Aim of the exercise. For the listing below, give the number of lines in which "mean" occurs. Add nothing.

Extracted data.
First-principles data

crystal & symmetry & case & functional & result & measured \\
\hline
Sn2Ge5 & P-1 & Sb substituting for Ge (site 2 of 5), 1 in 20 & r²SCAN & lattice constant a 4.240 Å; lattice constant b 5.972 Å; lattice constant c 15.28 Å; mean distance from the doped site to its 4 nearest neighbours 2.690 Å; change in volume per atom 2.743 % & - \\
TlSe-type GaInSe$_2$ & #140 & - & r²SCAN & lattice constant a 8.230 Å; lattice constant c 6.096 Å; density 5.510 g/cm³; mean distance to the nearest neighbour 2.573 Å; shortest distance between two atoms 2.415 Å & a = 8.051, c = 6.317 Å (X-ray diffraction) \\
monoclinic Sc$_4$Y$_2$O$_9$ & #8 & - & r²SCAN & lattice constant a 13.52 Å; lattice constant b 3.284 Å; lattice constant c 8.186 Å; β of the conventional cell 99.52 ° & - \\
orthorhombic Cs$_5$HBr$_4$ & #69 & sulfur atom occupying a bromine lattice site (site 2 of 2), 1 out of 12 & r²SCAN & lattice constant a 7.280 Å; lattice constant b 7.207 Å; lattice constant c 35.83 Å; change in volume per atom 0.212 % & - \\
RbScO2 & I-42d & - & HSE06 & lattice constant a 5.964 Å; lattice constant c 8.636 Å; density 3.513 g/cm³; mean distance to the nearest neighbour 2.212 Å; shortest distance between two atoms 1.978 Å & - \\
Cr3Si-type Nb$_3$Si & - & platinum atom occupying a niobium lattice site, 1 out of 24 & r²SCAN & lattice constant a 5.087 Å; mean distance from the doped site to its 14 nearest neighbours 2.973 Å; change in volume per atom -0.641 % & - \\
rhombohedral Ni$_4$BaO$_8$ & #166 & bromine atom occupying a nickel lattice site (site 2 of 2), 1 out of 8 & r²SCAN & lattice constant a 5.762 Å; lattice constant c 19.02 Å; mean distance from the doped site to its 6 nearest neighbours 1.993 Å; change in volume per atom 3.307 % & - \\
rhombohedral Sb$_2$STe$_2$ & #160 & bismuth atom occupying a tellurium lattice site (6-fold site), 12.5% Bi doping, +1.2% biaxial strain in the (0001) plane & rev-vdW-DF2 & lattice constant a 4.234 Å; lattice constant c 28.69 Å; mean distance from the doped site to its 6 nearest neighbours 3.170 Å; change in volume per atom -0.100 % & - \\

Your solution. 6